**What needs to be done:**
According to the data analytics notes, what process is used to transform categorical features so that they can be used in training?

**Page text:**
EBU6504_smart_arch_notes/4-data-analytics.md
2025-01-07 19:00:11 +08:00

2.6 KiB

Data analytics

Feature engineering

Definition

  • The process that attempts to create additional relevant features from existing raw features, to increase the predictive power of algorithms
  • Alternative definition: transfer raw data into features that better represent the underlying problem, such that the accuracy of predictive model is improved.
  • Important to machine learning

Sources of features

  • Different features are needed for different problems, even in the same domain

Feature engineering in ML

  • Process of ML iterations:
    • Baseline model -> Feature engineering -> Model 2 -> Feature engineering -> Final
  • Example: data needed to predict house price
    • ML can do that with sufficient feature
  • Reason for feature engineering: Raw data are rarely useful
    • Must be mapped into a feature vector
    • Good feature engineering takes the most time out of ML

Types of feature engineering

  • Indicator variable to isolate information
  • Highlighting interactions between features
  • Representing the feature in a different way

Good feature:

  • Related to objective (important)
    • Example: the number of concrete blocks around it is not related to house prices
  • Known at prediction-time
    • Some data could be known immediately, and some other data is not known in real time: Can't feed the feature to a model, if it isn't present at prediction time
    • Feature definition shouldn't change over time
    • Example: If the sales data at prediction time is only available within 3 days, with a 3 day lag, then current sale data can't be used for training (that has to predict with a 3-day old data)
  • Numeric with meaningful magnitude:
    • It does not mean that categorical features can't be used in training: simply, they will need to be transformed through a process called one-hot encoding
    • Example: Font category: (Arial, Times New Roman)
  • Have enough samples
    • Have at least five examples of any value before using it in your model
    • If features tend to be poorly assorted and are unbalanced, then the trained model will be biased
  • Bring human insight to problem

**Supplied information:**
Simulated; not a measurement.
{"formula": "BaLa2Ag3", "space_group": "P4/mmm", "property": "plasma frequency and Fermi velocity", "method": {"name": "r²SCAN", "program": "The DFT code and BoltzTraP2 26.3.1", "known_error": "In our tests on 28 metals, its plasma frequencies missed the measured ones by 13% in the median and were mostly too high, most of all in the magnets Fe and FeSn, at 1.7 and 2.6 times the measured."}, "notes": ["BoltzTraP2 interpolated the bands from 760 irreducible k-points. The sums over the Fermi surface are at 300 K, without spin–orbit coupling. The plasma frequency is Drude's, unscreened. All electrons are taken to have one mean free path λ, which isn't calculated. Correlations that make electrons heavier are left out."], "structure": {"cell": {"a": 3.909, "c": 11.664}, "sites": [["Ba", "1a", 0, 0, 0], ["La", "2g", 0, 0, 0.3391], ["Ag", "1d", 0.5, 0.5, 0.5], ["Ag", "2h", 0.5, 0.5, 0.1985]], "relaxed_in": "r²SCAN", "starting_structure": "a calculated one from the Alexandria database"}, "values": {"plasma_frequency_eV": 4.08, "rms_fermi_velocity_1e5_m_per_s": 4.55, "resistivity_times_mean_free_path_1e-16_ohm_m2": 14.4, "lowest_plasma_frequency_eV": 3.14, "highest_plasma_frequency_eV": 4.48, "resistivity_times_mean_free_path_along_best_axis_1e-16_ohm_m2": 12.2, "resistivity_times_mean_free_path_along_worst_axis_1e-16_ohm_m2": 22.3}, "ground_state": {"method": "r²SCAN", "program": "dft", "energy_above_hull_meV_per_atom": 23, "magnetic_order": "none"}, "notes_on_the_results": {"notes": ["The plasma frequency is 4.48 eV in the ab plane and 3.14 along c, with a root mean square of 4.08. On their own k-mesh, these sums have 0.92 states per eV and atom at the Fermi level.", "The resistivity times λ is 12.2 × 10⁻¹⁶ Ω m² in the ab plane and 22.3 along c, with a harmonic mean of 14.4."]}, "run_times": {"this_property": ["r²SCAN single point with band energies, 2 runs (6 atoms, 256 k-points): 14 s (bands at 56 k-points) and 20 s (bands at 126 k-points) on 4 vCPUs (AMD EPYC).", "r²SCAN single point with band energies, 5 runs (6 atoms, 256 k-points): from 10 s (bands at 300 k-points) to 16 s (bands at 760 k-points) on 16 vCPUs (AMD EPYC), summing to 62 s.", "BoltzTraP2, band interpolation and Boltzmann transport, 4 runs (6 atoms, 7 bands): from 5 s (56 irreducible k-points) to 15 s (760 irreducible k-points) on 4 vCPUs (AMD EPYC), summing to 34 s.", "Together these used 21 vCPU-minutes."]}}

**Response:**
One-hot encoding.